Friends Provident says it has only limited ability to smooth its with-profits fund but argues that the real benefits of such funds comes from asset diversification.

However, IFAs claim that without the benefit of smoothing, with-profits has little advantage over other types of investments.

Friends group finance director Martin Jackson says the company is financially strong without significant debt on its balance books and with the capital to write new business. But he accepts that the current free-asset ratios reflect a short-term blip, painting a stronger picture of life offices following the FSA relaxation of resilience tests.

Friends has just 45 per cent of its with-profits fund invested in equities while 12 per cent is in property and the rest split between fixed-interest, cash and other investments.
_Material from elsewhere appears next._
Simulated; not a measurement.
{"formula": "SrTiF6", "space_group": "Fm-3m", "property": "refractive index and optical absorption", "method": {"name": "r²SCAN by independent particles, moved to HSE06's gap, without excitons, local fields, phonons or spin–orbit coupling", "program": "dft", "known_error": "In our tests on 54 crystals with direct gaps over 1.2 eV, it missed the refractive index measured below the gap by 3% on average, while Abbe numbers were about a quarter too high, and absorption near the edge was often only half the measured."}, "notes": ["The onsets share the error of HSE06's gap. We have no test on such crystals, and in our tests on other compounds of early transition metals HSE06 was usually wider than the measured gap, mostly an edge of absorption, by 0.4 to 1.0 eV.", "The remaining notes are on the crystal's structure and ground state.", "The gap of a halide in r²SCAN is typically 25 to 35% too narrow, by our tests."], "values": {"refractive_index_at_long_wavelengths": 1.41, "electronic_permittivity": 1.99, "refractive_index_at_589_nm": 1.42, "abbe_number": 53, "onset_of_direct_absorption_at_1_per_μm_eV": 7.3, "onset_above_band_gap_eV": 0.14, "onset_of_direct_absorption_at_10_per_μm_eV": 7.68, "direct_absorption_at_589_nm_per_μm": 0, "efficiency_of_an_ideal_solar_cell_0.5_μm_thick_by_direct_absorption_percent": 0.0}, "structure": {"cell": {"a": 8.571}, "sites": [["Sr", "4a", 0, 0, 0], ["Ti", "4b", 0.5, 0.5, 0.5], ["F", "24e", 0.2817, 0, 0]], "relaxed_in": "r²SCAN", "starting_structure": "a calculated one, made by putting other elements into a structure from the Materials Project or the Crystallography Open Database and relaxing it with the learned potential PET-OMat"}, "ground_state": {"method": "r²SCAN", "program": "dft", "energy_above_hull_meV_per_atom": 14, "magnetic_order": "none"}, "notes_on_the_results": {"notes": ["Every transition is moved up by 1.67 eV, which makes the least direct gap 7.16 eV, as in HSE06. That is also its band gap.", "The transition across r²SCAN's least direct gap, at Γ, is forbidden or nearly so: its Kane energy 2|p|²/m is under 0.01 eV. The first transition at that point whose mean Kane energy is 1 eV or more lies 0.55 eV higher.", "Up to 14 eV, the mean ε₂, smoothed, has 6 peaks, of which the lowest in energy and the most prominent are 6.6 at 7.9 eV, 0.72 at 8.8 eV, 3.3 at 10.4 eV and 3.8 at 11.3 eV.", "The remaining notes are on the crystal's structure and ground state.", "The crystal lies 14 meV per atom above another structure of this formula, one built by analogy with a form of BaTiF₆, in space group R-3m."]}, "run_times": {"this_property": ["HSE06 single point with band energies (8 atoms, 3×3×3 k-mesh, bands at 3 k-points): 10 s on 16 vCPUs (AMD EPYC).", "r²SCAN single point with independent-particle optics, 2 runs (8 atoms, 5×5×5 k-mesh): 8 s (1 k-point for the optics, 29 empty bands) and 25 s (41 empty bands) on 4 vCPUs (AMD EPYC).", "Together these used 4.9 vCPU-minutes."]}}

Jackson says: “We have only a limited ability to smooth. The smoothing element of with-profits is likely to diminish. The real benefits from with-profits come from having a diversified asset mix.”

The Abacus director Philip Martin says: “It is an about-face. Life firms have spent years extolling the benefits of smoothing. They have being paying out bonuses that have been artificially high for far too long and are finding it difficult to bring them down in a smoothed manner.”

Franklins Financial Services partner Neil Franklin says: “What a can of worms he is opening up. If you take away smoothing, what are the benefits of with-profits? You cannot control asset mix, charges or benefits.”